__EXERCISE GOAL__
When you repeat the listing, keep every character as it is.

(GIVEN DATA Opens)

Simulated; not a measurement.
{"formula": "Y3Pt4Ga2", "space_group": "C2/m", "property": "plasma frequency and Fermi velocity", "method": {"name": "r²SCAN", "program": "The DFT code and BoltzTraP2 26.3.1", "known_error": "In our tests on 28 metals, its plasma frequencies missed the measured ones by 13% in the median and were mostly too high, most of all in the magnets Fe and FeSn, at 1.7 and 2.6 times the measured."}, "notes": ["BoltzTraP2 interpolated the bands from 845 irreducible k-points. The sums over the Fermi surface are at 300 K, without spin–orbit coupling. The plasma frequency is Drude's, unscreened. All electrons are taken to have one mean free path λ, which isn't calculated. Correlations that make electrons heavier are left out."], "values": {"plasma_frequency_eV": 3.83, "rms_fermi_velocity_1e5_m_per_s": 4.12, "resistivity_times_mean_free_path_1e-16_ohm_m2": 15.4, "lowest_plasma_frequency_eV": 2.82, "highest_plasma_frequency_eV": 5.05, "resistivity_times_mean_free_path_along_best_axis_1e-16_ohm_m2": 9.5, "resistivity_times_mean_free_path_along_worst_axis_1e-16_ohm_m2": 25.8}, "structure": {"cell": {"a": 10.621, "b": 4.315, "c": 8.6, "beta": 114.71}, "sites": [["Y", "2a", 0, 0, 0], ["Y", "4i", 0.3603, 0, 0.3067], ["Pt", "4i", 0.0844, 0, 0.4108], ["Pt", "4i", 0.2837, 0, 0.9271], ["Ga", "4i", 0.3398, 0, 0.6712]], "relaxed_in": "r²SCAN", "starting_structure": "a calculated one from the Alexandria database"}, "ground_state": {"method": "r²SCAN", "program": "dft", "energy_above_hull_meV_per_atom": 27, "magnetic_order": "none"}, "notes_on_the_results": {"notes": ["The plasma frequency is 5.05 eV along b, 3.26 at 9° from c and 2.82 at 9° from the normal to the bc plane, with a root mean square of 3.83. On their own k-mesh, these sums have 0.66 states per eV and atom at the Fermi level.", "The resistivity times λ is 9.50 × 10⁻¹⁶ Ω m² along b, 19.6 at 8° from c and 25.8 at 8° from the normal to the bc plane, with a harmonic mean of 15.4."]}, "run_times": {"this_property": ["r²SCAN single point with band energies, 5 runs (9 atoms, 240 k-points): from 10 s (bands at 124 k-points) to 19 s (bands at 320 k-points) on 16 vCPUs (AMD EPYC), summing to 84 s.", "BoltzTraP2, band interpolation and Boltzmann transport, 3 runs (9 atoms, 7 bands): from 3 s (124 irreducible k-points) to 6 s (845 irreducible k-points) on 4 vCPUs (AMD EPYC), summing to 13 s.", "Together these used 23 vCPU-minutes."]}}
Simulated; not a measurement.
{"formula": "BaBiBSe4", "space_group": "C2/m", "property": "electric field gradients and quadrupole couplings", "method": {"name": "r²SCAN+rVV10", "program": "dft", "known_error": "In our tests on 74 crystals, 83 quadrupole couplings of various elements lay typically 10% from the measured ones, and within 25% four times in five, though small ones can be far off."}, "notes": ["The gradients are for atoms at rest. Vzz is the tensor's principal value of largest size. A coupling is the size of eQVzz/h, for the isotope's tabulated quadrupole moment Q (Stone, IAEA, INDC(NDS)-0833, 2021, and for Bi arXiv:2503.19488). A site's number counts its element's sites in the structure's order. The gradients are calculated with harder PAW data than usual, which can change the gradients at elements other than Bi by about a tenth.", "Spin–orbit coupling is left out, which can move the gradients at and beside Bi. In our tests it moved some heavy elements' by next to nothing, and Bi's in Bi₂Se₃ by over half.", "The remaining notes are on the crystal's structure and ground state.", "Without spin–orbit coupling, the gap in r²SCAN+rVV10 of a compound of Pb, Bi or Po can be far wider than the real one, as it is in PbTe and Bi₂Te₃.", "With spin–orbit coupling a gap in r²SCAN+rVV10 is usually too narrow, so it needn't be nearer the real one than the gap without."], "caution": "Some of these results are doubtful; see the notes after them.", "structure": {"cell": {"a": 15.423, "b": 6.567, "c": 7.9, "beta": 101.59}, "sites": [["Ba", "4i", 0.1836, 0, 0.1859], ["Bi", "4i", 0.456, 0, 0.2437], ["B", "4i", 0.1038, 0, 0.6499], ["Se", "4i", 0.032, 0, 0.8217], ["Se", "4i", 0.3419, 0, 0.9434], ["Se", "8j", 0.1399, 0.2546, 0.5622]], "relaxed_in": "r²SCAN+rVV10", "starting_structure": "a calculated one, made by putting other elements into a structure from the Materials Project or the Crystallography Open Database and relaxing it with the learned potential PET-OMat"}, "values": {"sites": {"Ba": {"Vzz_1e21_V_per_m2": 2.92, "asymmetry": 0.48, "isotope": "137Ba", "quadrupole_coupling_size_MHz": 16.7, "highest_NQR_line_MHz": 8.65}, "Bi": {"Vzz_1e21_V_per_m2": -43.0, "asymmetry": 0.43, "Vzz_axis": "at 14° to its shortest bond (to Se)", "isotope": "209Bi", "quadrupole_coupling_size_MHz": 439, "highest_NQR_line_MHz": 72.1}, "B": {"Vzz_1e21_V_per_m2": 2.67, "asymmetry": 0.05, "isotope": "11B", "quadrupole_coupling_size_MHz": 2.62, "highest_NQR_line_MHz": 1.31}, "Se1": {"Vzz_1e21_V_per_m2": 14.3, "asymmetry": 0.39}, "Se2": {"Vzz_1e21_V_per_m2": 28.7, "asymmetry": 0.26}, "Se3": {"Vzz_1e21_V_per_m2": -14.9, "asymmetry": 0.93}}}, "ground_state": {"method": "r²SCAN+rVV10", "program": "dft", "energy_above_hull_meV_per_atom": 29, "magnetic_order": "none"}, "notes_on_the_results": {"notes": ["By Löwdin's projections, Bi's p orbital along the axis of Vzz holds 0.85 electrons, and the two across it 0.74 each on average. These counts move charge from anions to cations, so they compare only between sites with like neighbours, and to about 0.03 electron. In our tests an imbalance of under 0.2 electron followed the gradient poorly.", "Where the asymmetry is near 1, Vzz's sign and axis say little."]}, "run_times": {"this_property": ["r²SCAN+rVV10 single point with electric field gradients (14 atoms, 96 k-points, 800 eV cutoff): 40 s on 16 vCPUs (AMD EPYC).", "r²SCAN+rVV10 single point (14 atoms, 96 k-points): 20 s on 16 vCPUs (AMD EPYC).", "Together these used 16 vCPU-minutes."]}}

(GIVEN DATA Closes)

__SOLUTION__
Simulated; not a measurement.
{"formula": "Y3Pt4Ga2", "space_group": "C2/m", "property": "plasma frequency and Fermi velocity", "method": {"name": "r²SCAN", "program": "The DFT code and BoltzTraP2 26.3.1", "known_error": "In our tests on 28 metals, its plasma frequencies missed the measured ones by 13% in the median and were mostly too high, most of all in the magnets Fe and FeSn, at 1.7 and 2.6 times the measured."}, "notes": ["BoltzTraP2 interpolated the bands from 845 irreducible k-points. The sums over the Fermi surface are at 300 K, without spin–orbit coupling. The plasma frequency is Drude's, unscreened. All electrons are taken to have one mean free path λ, which isn't calculated. Correlations that make electrons heavier are left out."], "values": {"plasma_frequency_eV": 3.83, "rms_fermi_velocity_1e5_m_per_s": 4.12, "resistivity_times_mean_free_path_1e-16_ohm_m2": 15.4, "lowest_plasma_frequency_eV": 2.82, "highest_plasma_frequency_eV": 5.05, "resistivity_times_mean_free_path_along_best_axis_1e-16_ohm_m2": 9.5, "resistivity_times_mean_free_path_along_worst_axis_1e-16_ohm_m2": 25.8}, "structure": {"cell": {"a": 10.621, "b": 4.315, "c": 8.6, "beta": 114.71}, "sites": [["Y", "2a", 0, 0, 0], ["Y", "4i", 0.3603, 0, 0.3067], ["Pt", "4i", 0.0844, 0, 0.4108], ["Pt", "4i", 0.2837, 0, 0.9271], ["Ga", "4i", 0.3398, 0, 0.6712]], "relaxed_in": "r²SCAN", "starting_structure": "a calculated one from the Alexandria database"}, "ground_state": {"method": "r²SCAN", "program": "dft", "energy_above_hull_meV_per_atom": 27, "magnetic_order": "none"}, "notes_on_the_results": {"notes": ["The plasma frequency is 5.05 eV along b, 3.26 at 9° from c and 2.82 at 9° from the normal to the bc plane, with a root mean square of 3.83. On their own k-mesh, these sums have 0.66 states per eV and atom at the Fermi level.", "The resistivity times λ is 9.50 × 10⁻¹⁶ Ω m² along b, 19.6 at 8° from c and 25.8 at 8° from the normal to the bc plane, with a harmonic mean of 15.4."]}, "run_times": {"this_property": ["r²SCAN single point with band energies, 5 runs (9 atoms, 240 k-points): from 10 s (bands at 124 k-points) to 19 s (bands at 320 k-points) on 16 vCPUs (AMD EPYC), summing to 84 s.", "BoltzTraP2, band interpolation and Boltzmann transport, 3 runs (9 atoms, 7 bands): from 3 s (124 irreducible k-points) to 6 s (845 irreducible k-points) on 4 vCPUs (AMD EPYC), summing to 13 s.", "Together these used 23 vCPU-minutes."]}}
Simulated; not a measurement.
{"formula": "BaBiBSe4", "space_group": "C2/m", "property": "electric field gradients and quadrupole couplings", "method": {"name": "r²SCAN+rVV10", "program": "dft", "known_error": "In our tests on 74 crystals, 83 quadrupole couplings of various elements lay typically 10% from the measured ones, and within 25% four times in five, though small ones can be far off."}, "notes": ["The gradients are for atoms at rest. Vzz is the tensor's principal value of largest size. A coupling is the size of eQVzz/h, for the isotope's tabulated quadrupole moment Q (Stone, IAEA, INDC(NDS)-0833, 2021, and for Bi arXiv:2503.19488). A site's number counts its element's sites in the structure's order. The gradients are calculated with harder PAW data than usual, which can change the gradients at elements other than Bi by about a tenth.", "Spin–orbit coupling is left out, which can move the gradients at and beside Bi. In our tests it moved some heavy elements' by next to nothing, and Bi's in Bi₂Se₃ by over half.", "The remaining notes are on the crystal's structure and ground state.", "Without spin–orbit coupling, the gap in r²SCAN+rVV10 of a compound of Pb, Bi or Po can be far wider than the real one, as it is in PbTe and Bi₂Te₃.", "With spin–orbit coupling a gap in r²SCAN+rVV10 is usually too narrow, so it needn't be nearer the real one than the gap without."], "caution": "Some of these results are doubtful; see the notes after them.", "structure": {"cell": {"a": 15.423, "b": 6.567, "c": 7.9, "beta": 101.59}, "sites": [["Ba", "4i", 0.1836, 0, 0.1859], ["Bi", "4i", 0.456, 0, 0.2437], ["B", "4i", 0.1038, 0, 0.6499], ["Se", "4i", 0.032, 0, 0.8217], ["Se", "4i", 0.3419, 0, 0.9434], ["Se", "8j", 0.1399, 0.2546, 0.5622]], "relaxed_in": "r²SCAN+rVV10", "starting_structure": "a calculated one, made by putting other elements into a structure from the Materials Project or the Crystallography Open Database and relaxing it with the learned potential PET-OMat"}, "values": {"sites": {"Ba": {"Vzz_1e21_V_per_m2": 2.92, "asymmetry": 0.48, "isotope": "137Ba", "quadrupole_coupling_size_MHz": 16.7, "highest_NQR_line_MHz": 8.65}, "Bi": {"Vzz_1e21_V_per_m2": -43.0, "asymmetry": 0.43, "Vzz_axis": "at 14° to its shortest bond (to Se)", "isotope": "209Bi", "quadrupole_coupling_size_MHz": 439, "highest_NQR_line_MHz": 72.1}, "B": {"Vzz_1e21_V_per_m2": 2.67, "asymmetry": 0.05, "isotope": "11B", "quadrupole_coupling_size_MHz": 2.62, "highest_NQR_line_MHz": 1.31}, "Se1": {"Vzz_1e21_V_per_m2": 14.3, "asymmetry": 0.39}, "Se2": {"Vzz_1e21_V_per_m2": 28.7, "asymmetry": 0.26}, "Se3": {"Vzz_1e21_V_per_m2": -14.9, "asymmetry": 0.93}}}, "ground_state": {"method": "r²SCAN+rVV10", "program": "dft", "energy_above_hull_meV_per_atom": 29, "magnetic_order": "none"}, "notes_on_the_results": {"notes": ["By Löwdin's projections, Bi's p orbital along the axis of Vzz holds 0.85 electrons, and the two across it 0.74 each on average. These counts move charge from anions to cations, so they compare only between sites with like neighbours, and to about 0.03 electron. In our tests an imbalance of under 0.2 electron followed the gradient poorly.", "Where the asymmetry is near 1, Vzz's sign and axis say little."]}, "run_times": {"this_property": ["r²SCAN+rVV10 single point with electric field gradients (14 atoms, 96 k-points, 800 eV cutoff): 40 s on 16 vCPUs (AMD EPYC).", "r²SCAN+rVV10 single point (14 atoms, 96 k-points): 20 s on 16 vCPUs (AMD EPYC).", "Together these used 16 vCPU-minutes."]}}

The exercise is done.